A senior Iranian official has slammed Saudi Arabia’s aggression against Yemen as a mistake, saying the aggressors will not reap any benefits from the military campaign.

“The attacks by Saudi Arabia and certain other countries against Yemen are a wrong move which will produce no result for the aggressors,” Hossein Amir-Abdollahian, the deputy foreign minister for Arab and African affairs, said on Wednesday.

He made the remarks in a meeting with Germany's State Secretary of the Federal Foreign Office Markus Ederer in Tehran, where both officials discussed the latest developments in the Middle East, particularly the crisis in Yemen.

Amir-Abdollahian further called on Germany and other European countries to take the necessary actions to stop the airstrikes against the Yemeni people and the country’s infrastructure and also to pave the way for sending humanitarian aid to Yemen and holding national dialog among all parties involved in the conflict.

A Saudi soldier is stationed at a look-out point at al-Dokhan mountain on the Saudi-Yemeni border, in southwestern Saudi Arabia, on April 13, 2015. © AFP

Expressing regret that certain countries resort to the policy of coercion and military attacks instead of diplomatic means, the Iranian official reiterated that a political solution is the only way out of the crises in the region.

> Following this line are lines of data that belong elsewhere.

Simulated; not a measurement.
{"formula": "La(SeO3)F", "space_group": "P2_1/m", "property": "band gap", "method": {"name": "HSE06, without phonons or spin–orbit coupling, but for the values that name the coupling", "program": "dft", "known_error": "In our tests on crystals other than halides to which it gave 4 to 6 eV, HSE06 missed 14 measured band gaps by 0.4 eV on average, nearly always too narrow, and 28 edges of absorption by as much, either way."}, "notes": ["HSE06's band edges were sought on its k-mesh, at points where the ground state's bands lie at or near their edges, and where its own levels pointed to a narrower gap. So a place that symmetry doesn't fix is usually taken from those bands, and is only rough.", "Coordinates of k are in the reciprocal axes of the conventional cell."], "caution": "The crystal's structure or ground state is in some doubt; see the notes after the results.", "values": {"band_gap_eV": 5.69, "gap_type": "indirect", "valence_top_at": "zone-boundary point k = (0.5, 0, 0)", "conduction_bottom_at": "zone-boundary point k = (0.5, 0, −0.5)", "least_direct_gap_eV": 5.81, "least_direct_gap_at": "near k = (0.49, 0.25, −0.16)", "band_gap_with_spin_orbit_eV": 5.68}, "structure": {"cell": {"a": 4.693, "b": 7.404, "c": 6.8, "beta": 98.19}, "sites": [["La", "2e", 0.0505, 0.25, 0.146], ["Se", "2e", 0.8122, 0.25, 0.6496], ["O", "2e", 0.068, 0.25, 0.5017], ["O", "4f", 0.0816, 0.5791, 0.1847], ["F", "2e", 0.5515, 0.25, 0.1597]], "relaxed_in": "r²SCAN", "starting_structure": "a guess, made by putting other elements into another crystal's structure, and relaxing or resizing it with learned potentials"}, "ground_state": {"method": "r²SCAN", "program": "dft", "energy_above_hull_meV_per_atom": 57, "band_gap_eV": 4.63, "magnetic_order": "none"}, "notes_on_the_results": {"notes": ["The gap with spin–orbit coupling is HSE06's, less the 0.01 eV that the coupling takes from the gap in r²SCAN on this structure.", "The remaining notes are on the crystal's structure and ground state.", "Another structure of this formula, one from the Materials Project in space group P2_1/c, lies 53 meV per atom below the crystal."]}, "run_times": {"this_property": ["HSE06 single point with band energies (12 atoms, 24 k-points, bands at 5 k-points): 15 s on 16 vCPUs (AMD EPYC).", "r²SCAN+SOC single point with band energies (12 atoms, 45 k-points, with a search for the band edges over many further k-points): 10 s on 16 vCPUs (AMD EPYC).", "Together these used 6.7 vCPU-minutes.", "Of these, the runs added for a study of the band edges with spin–orbit coupling (methods run: r²SCAN+SOC) used 2.7 vCPU-minutes.", "A calculation may also rest on runs that weren't added for it."]}}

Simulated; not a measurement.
{"formula": "Be2C", "space_group": "Fm-3m", "property": "Bader charges", "method": {"name": "r²SCAN, with Bader's analysis of the density", "program": "our DFT code", "known_error": "In our tests on over 100 crystals, our DFT code's and VASP's mean charges of an element differed by 0.01 e in the median, and by about 0.3 e at most, in perchlorates, where our DFT code's match a calculation with all the electrons."}, "notes": ["A Bader charge is not an oxidation state: in a salt it's usually smaller, and in an alloy it also counts how the atoms share the space.", "Our own script averages the atoms' charges, and gives any maximum of the density on a bond between two like atoms of a non-metal or metalloid to those atoms.", "The remaining notes are on the crystal's structure and ground state.", "The gap in r²SCAN is typically 20 to 30% too narrow, by our tests."], "values": {"mean_charges_e": {"Be": 1.68, "C": -3.35}, "mean_basin_volumes_Å3": {"Be": 1.5, "C": 17.1}}, "structure": {"cell": {"a": 4.321}, "sites": [["Be", "8c", 0.25, 0.25, 0.25], ["C", "4a", 0, 0, 0]], "relaxed_in": "r²SCAN", "starting_structure": "a measured one from the Crystallography Open Database"}, "ground_state": {"method": "r²SCAN", "program": "our DFT code", "energy_above_hull_meV_per_atom": 0, "magnetic_order": "none"}, "run_times": {"this_property": ["Our DFT code, r²SCAN single point with Bader charges (3 atoms, 12×12×12 k-mesh): 1 s on 4 vCPUs (AMD EPYC)."]}}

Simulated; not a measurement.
{"formula": "HoFe4Al8", "space_group": "I4/mmm", "property": "surface energy and work function", "of": {"face": "(1 0 1)", "terminations": ["Al, with Fe2Al2 at 0.69 Å beneath it as cut", "Al, with HoFe2Al2 at 1.20 Å beneath it as cut"]}, "method": {"name": "r²SCAN on a slab", "program": "our DFT code", "known_error": "In our r²SCAN tests on four faces of Fe and Ni, work functions were 0.25 to 1.0 eV too low, and Fe's mean surface energy matched measurement; other magnets' are untested."}, "notes": ["The slab was started in the crystal's magnetic order, and no other was tried at the face.", "The surface stress is rough: in our test on one face of a metal, it went from 0.8 to 1.9 N/m with the mesh and the thickness.", "The moments are sizes, for each element's outermost atoms, however deep those lie. Each is within a sphere whose radius is about 0.4 of its atom's shortest bond, so a change in that bond at the face changes the value by that alone.", "The cut breaks 22.9 Al–Al (2.70 to 3.17 Å), 18.3 Fe–Al (2.52 to 2.63 Å), 11.5 Ho–Al (2.97 to 3.16 Å), 4.6 Fe–Fe (2.50 Å) and 4.6 Ho–Fe (3.32 Å) bonds per nm², for the two new faces together.", "The slab's two sides differ, so its energy and stress are their means, and any pair of numbers is in the order of the terminations.", "The slab is bare and stoichiometric. A learned potential (PET-OMat) chose its cut and starting positions, from which r²SCAN relaxed it, with its middle held. A reconstruction may have been missed, and no other thickness was tried.", "The remaining notes are on the crystal's structure and ground state.", "Ho is calculated as trivalent, with its 4f electrons held in the core, so their moment and levels are left out. Its PAW file is pslibrary's, regenerated with an added f projector that was set by agreement with VASP.", "r²SCAN can give a metal moments that are too large, or that the real one lacks, and can choose the wrong order."], "structure": {"cell": {"a": 8.696, "c": 4.993}, "sites": [["Ho", "2a", 0, 0, 0], ["Fe", "8f", 0.25, 0.25, 0.25], ["Al", "8i", 0.3411, 0, 0], ["Al", "8j", 0.2781, 0.5, 0]], "relaxed_in": "r²SCAN", "starting_structure": "a calculated one from the Materials Project", "slab": {"atoms": 39, "thickness_A": 13.0, "surface_cell": {"a": 6.64, "b": 6.64, "gamma": 81.9}}}, "values": {"mean_surface_energy_J_per_m2": 1.85, "work_function_eV": [4.28, 4.11], "mean_tensile_surface_stress_averaged_over_directions_N_per_m": 0.5, "outer_atoms_move_out_from_slab_middle_A": [{"Al": -0.22}, {"Al": -0.1}], "moment_within_spheres_of_topmost_atoms_μB": [{"Fe": 2.54}, {"Fe": 2.47}], "their_moment_within_spheres_in_the_crystal_μB": [{"Fe": 1.99}, {"Fe": 1.99}]}, "ground_state": {"method": "r²SCAN", "program": "our DFT code", "energy_above_hull_meV_per_atom": 0, "magnetic_order_without_4f_moments": "ferromagnetic"}, "notes_on_the_results": {"notes": ["Another cut of this face gives 1.88 J/m², as the mean of its two sides."]}, "run_times": {"this_property": ["The learned potential PET-OMat, first guess at the structure, which DFT may not use (13 atoms): 14 s on 4 vCPUs (AMD EPYC).", "The learned potential PET-OMat, screening and relaxations of candidate slabs, 3 runs (at most 96 atoms): from 56 s (1 face) to 3.1 min (12 faces) on 16 vCPUs (AMD EPYC), summing to 5.2 min.", "Our DFT code, r²SCAN relaxation in a fixed cell, 6 runs (spin-polarised, cell with vacuum): from 58 s (26 atoms, 64 k-points, 4 steps) to 3.3 min (39 atoms, 36 k-points, 7 steps) on 16 vCPUs (AMD EPYC), summing to 11 min.", "Our DFT code, r²SCAN single point, 10 runs (spin-polarised): from 19 s (13 atoms, 11×11×11 k-mesh) to 4.1 min (39 atoms, 81 k-points, cell with vacuum) on 16 vCPUs, summing to 18 min.", "Together these used 8.9 vCPU-hours.", "These runs were for 6 cuts of its faces together."]}}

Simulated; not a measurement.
{"formula": "CsRb3K2Bi2", "space_group": "P3m1", "property": "spin–orbit splittings at the band edges", "method": {"name": "r²SCAN with spin–orbit coupling", "program": "dft", "known_error": "In our tests on 11 semiconductors with no atom heavier than tellurium, r²SCAN's split-off energies were typically 5% under the measured ones (in Carrier and Wei, arXiv:cond-mat/0403409), while its gaps are usually too narrow, and its spin splittings have had only one test against measurement (Sakano et al., arXiv:1205.3005)."}, "notes": ["The bands, and so the gap, were made self-consistent with spin–orbit coupling, with no atom moved.", "The remaining notes are on the crystal's structure and ground state.", "Without spin–orbit coupling, the gap in r²SCAN+rVV10 of a compound of Pb, Bi or Po can be far wider than the real one, as it is in PbTe and Bi₂Te₃.", "With spin–orbit coupling a gap in r²SCAN+rVV10 is usually too narrow, so it needn't be nearer the real one than the gap without."], "structure": {"cell": {"a": 6.244, "c": 11.581}, "sites": [["Cs", "1a", 0, 0, 0], ["Rb", "1a", 0, 0, 0.3314], ["Rb", "1b", "1/3", "2/3", 0.4973], ["Rb", "1b", "1/3", "2/3", 0.8295], ["K", "1c", "2/3", "1/3", 0.1719], ["K", "1c", "2/3", "1/3", 0.6565], ["Bi", "1a", 0, 0, 0.6601], ["Bi", "1b", "1/3", "2/3", 0.1685]], "relaxed_in": "r²SCAN+rVV10", "starting_structure": "a calculated one from the Open Quantum Materials Database"}, "values": {"r²SCAN_gap_without_the_coupling_eV": 0.33, "r²SCAN_gap_with_the_coupling_eV": 0.0}, "ground_state": {"method": "r²SCAN+rVV10", "program": "dft", "energy_above_hull_meV_per_atom": 19, "magnetic_order": "none"}, "notes_on_the_results": {"notes": ["With the coupling any gap is under 0.05 eV in this functional, so there are no band edges to tell of.", "The remaining notes are on the crystal's structure and ground state.", "Spin–orbit coupling takes the ground state's density of states at the Fermi level from 0.00 to 0.24 per eV per atom."]}, "run_times": {"this_property": ["r²SCAN single point, 2 runs (8 atoms): 14 s (36 k-points) and 27 s (144 k-points) on 4 vCPUs (Intel Xeon).", "r²SCAN single point with band energies (8 atoms, 75 k-points, bands at 68 k-points): 13 s on 16 vCPUs (Intel Xeon).", "r²SCAN single point with band energies (8 atoms, 75 k-points, bands at 35 k-points): 31 s on 4 vCPUs (Intel Xeon).", "r²SCAN+SOC single point with band energies (8 atoms, 75 k-points, with a search for the band edges over many further k-points): 55 s on 16 vCPUs (Intel Xeon).", "Together these used 23 vCPU-minutes."]}}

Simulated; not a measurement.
{"formula": "V3WTe7Se", "space_group": "R3m", "property": "Bader charges", "method": {"name": "r²SCAN+rVV10, with Bader's analysis of the density", "program": "our DFT code", "known_error": "In our tests on over 100 crystals, our DFT code's and VASP's mean charges of an element differed by 0.01 e in the median, and by about 0.3 e at most, in perchlorates, where our DFT code's match a calculation with all the electrons."}, "notes": ["Sites are numbered by element in the order of the structure's list, and are given only where an element's atoms differ by 0.05 e or more.", "A Bader charge is not an oxidation state: in a salt it's usually smaller, and in an alloy it also counts how the atoms share the space.", "Our own script averages the atoms' charges, and gives any maximum of the density on a bond between two like atoms of a non-metal or metalloid to those atoms.", "Electrons between the atoms, as in an electride, count as an atom's unless the density has a maximum there.", "The values leave out spin–orbit coupling.", "The remaining notes are on the crystal's structure and ground state.", "Without a U, r²SCAN+rVV10 can turn an insulating sulfide or selenide with moments into a metal, as r²SCAN did GaV₄S₈ in our tests, though most such metals had no gap in HSE06 either.", "r²SCAN+rVV10 can give a metal moments that are too large, or that the real one lacks, and can choose the wrong order."], "caution": "The crystal's structure or ground state is in some doubt; see the notes after the results.", "values": {"mean_charges_e": {"V": 1.16, "W": 0.73, "Te": -0.49, "Se": -0.78}, "charges_of_unlike_sites_e": {"V1": 1.11, "V2": 1.26, "V3": 1.11, "Te1": -0.36, "Te2": -0.36, "Te3": -0.56, "Te4": -0.56, "Te5": -0.51, "Te6": -0.56, "Te7": -0.52}, "mean_basin_volumes_Å3": {"V": 11.3, "W": 16.9, "Te": 32.0, "Se": 27.8}}, "structure": {"cell": {"a": 3.565, "c": 82.551}, "sites": [["V", "3a", 0, 0, 0], ["V", "3a", 0, 0, 0.2481], ["V", "3a", 0, 0, 0.5042], ["W", "3a", 0, 0, 0.7525], ["Te", "3a", 0, 0, 0.0642], ["Te", "3a", 0, 0, 0.1075], ["Te", "3a", 0, 0, 0.3122], ["Te", "3a", 0, 0, 0.3545], ["Te", "3a", 0, 0, 0.6032], ["Te", "3a", 0, 0, 0.8164], ["Te", "3a", 0, 0, 0.8586], ["Se", "3a", 0, 0, 0.564]], "relaxed_in": "r²SCAN+rVV10", "starting_structure": "a calculated one, made by putting other elements into a structure from the Materials Project or the Crystallography Open Database and relaxing it with the learned potential PET-OMat"}, "ground_state": {"method": "r²SCAN+rVV10", "program": "our DFT code", "energy_above_hull_meV_per_atom": 125, "magnetic_order": "ferrimagnetic", "kind_of_order_is_decided_in_this_method": false}, "notes_on_the_results": {"notes": ["The remaining notes are on the crystal's structure and ground state.", "The magnetic order is undecided, since the lowest states are too close to rank with confidence.", "The V ions lie on a symmetry axis and, by a rough count from the net moment, may have their d level partly filled, and no run started from a Jahn–Teller distortion that alternates from ion to ion. So r²SCAN+rVV10 could have missed a gap that needs such a distortion, or an order of the orbitals or charges."]}, "run_times": {"this_property": ["Our DFT code, r²SCAN+rVV10 single point with Bader charges (12 atoms, 392 k-points, spin-polarised): 80 s on 16 vCPUs (AMD EPYC)."]}}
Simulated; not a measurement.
{"formula": "Mg6In5Ge", "space_group": "P2/m", "property": "Bader charges", "method": {"name": "r²SCAN, with Bader's analysis of the density", "program": "our DFT code", "known_error": "In our tests on over 100 crystals, our DFT code's and VASP's mean charges of an element differed by 0.01 e in the median, and by about 0.3 e at most, in perchlorates, where our DFT code's match a calculation with all the electrons."}, "notes": ["Sites are numbered by element in the order of the structure's list, and are given only where an element's atoms differ by 0.05 e or more.", "A Bader charge is not an oxidation state: in a salt it's usually smaller, and in an alloy it also counts how the atoms share the space.", "Our own script averages the atoms' charges, and gives any maximum of the density on a bond between two like atoms of a non-metal or metalloid to those atoms.", "Electrons between the atoms, as in an electride, count as an atom's unless the density has a maximum there."], "structure": {"cell": {"a": 5.329, "b": 6.484, "c": 7.675, "beta": 93.27}, "sites": [["Mg", "2i", 0, 0.2576, 0], ["Mg", "4o", 0.3418, 0.2548, 0.675], ["In", "1d", 0.5, 0, 0], ["In", "2m", 0.1633, 0, 0.3344], ["In", "2n", 0.1635, 0.5, 0.3349], ["Ge", "1e", 0.5, 0.5, 0]], "relaxed_in": "r²SCAN", "starting_structure": "a calculated one from the Alexandria database"}, "values": {"mean_charges_e": {"Mg": 1.45, "In": -1.41, "Ge": -1.68}, "charges_of_unlike_sites_e": {"In1": -1.39, "In2": -1.36, "In3": -1.47}, "mean_basin_volumes_Å3": {"Mg": 7.8, "In": 36.6, "Ge": 34.9}}, "ground_state": {"method": "r²SCAN", "program": "our DFT code", "energy_above_hull_meV_per_atom": 72, "magnetic_order": "none"}, "run_times": {"this_property": ["Our DFT code, r²SCAN single point with Bader charges (12 atoms, 320 k-points): 16 s on 16 vCPUs (AMD EPYC)."]}}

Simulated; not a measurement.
{"formula": "Cs3TmBi2S6", "space_group": "C2/m", "property": "Bader charges", "method": {"name": "r²SCAN+rVV10, with Bader's analysis of the density", "program": "our DFT code", "known_error": "In our tests on ten compounds of lanthanides with 4f in the core, our DFT code's charge on the lanthanide was 0.03 to 0.08 e higher than VASP's, and no other element's differed by more."}, "notes": ["A Bader charge is not an oxidation state: in a salt it's usually smaller, and in an alloy it also counts how the atoms share the space.", "Our own script averages the atoms' charges, and gives any maximum of the density on a bond between two like atoms of a non-metal or metalloid to those atoms.", "The values leave out spin–orbit coupling.", "The remaining notes are on the crystal's structure and ground state.", "Tm is calculated as trivalent, with its 4f electrons held in the core, so their moment and levels are left out. Its PAW file is pslibrary's, regenerated with an added f projector that was set by agreement with VASP.", "Tm's empty 4f level may really lie below the conduction band, and narrow the gap.", "Without spin–orbit coupling, the gap in r²SCAN+rVV10 of a compound of Pb, Bi or Po can be far wider than the real one, as it is in PbTe and Bi₂Te₃.", "With spin–orbit coupling a gap in r²SCAN+rVV10 is usually too narrow, so it needn't be nearer the real one than the gap without.", "The ground state's values with spin–orbit coupling are our DFT code's without it, plus the changes that VASP finds in r²SCAN, since our DFT code can't add it with our PAW files that hold 4f electrons in the core."], "caution": "The crystal's structure or ground state is in some doubt; see the notes after the results.", "structure": {"cell": {"a": 7.125, "b": 12.336, "c": 8.35, "beta": 106.53}, "sites": [["Cs", "2a", 0, 0, 0], ["Cs", "4g", 0, 0.3297, 0], ["Tm", "2d", 0, 0.5, 0.5], ["Bi", "4h", 0, 0.1664, 0.5], ["S", "4i", 0.2414, 0, 0.688], ["S", "8j", 0.2229, 0.3393, 0.6864]], "relaxed_in": "r²SCAN+rVV10", "starting_structure": "a calculated one from the Alexandria database"}, "values": {"mean_charges_e": {"Cs": 0.79, "Tm": 1.99, "Bi": 1.39, "S": -1.19}, "mean_basin_volumes_Å3": {"Cs": 35.4, "Tm": 14.8, "Bi": 22.3, "S": 31.0}}, "ground_state": {"method": "r²SCAN+rVV10", "program": "our DFT code", "energy_above_hull_meV_per_atom": 0, "magnetic_order_without_4f_moments": "none"}, "notes_on_the_results": {"notes": ["The remaining notes are on the crystal's structure and ground state.", "The ground state's band edges weren't searched for again with spin–orbit coupling, so its gap with that may be too wide."]}, "run_times": {"this_property": ["Our DFT code, r²SCAN+rVV10 single point with Bader charges (12 atoms, 108 k-points): 7 s on 16 vCPUs (AMD EPYC)."]}}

The German official, for his part, hailed the Islamic Republic’s leading and influential role regarding regional developments and emphasized political solution as the key solution to the crisis in Yemen.

Saudi Arabia’s military aggression against Yemen, which is being carried out without a United Nations mandate, has claimed the lives of almost 2,600 people.

A Yemeni man looks through the window of a building reportedly damaged in an air strike by Saudi Arabia in the capital, Sana’a, on April 8, 2015. © AFP

Yemen has been under Saudi airstrikes since March 26 in a campaign aimed at restoring power to the country's fugitive former president, Abd Rabbuh Mansur Hadi.

On Monday, Colonel Sharaf Luqman, the spokesman for Yemen’s armed forces and popular committees, said that civilians and Yemeni infrastructure have been the target of the Saudi aggression.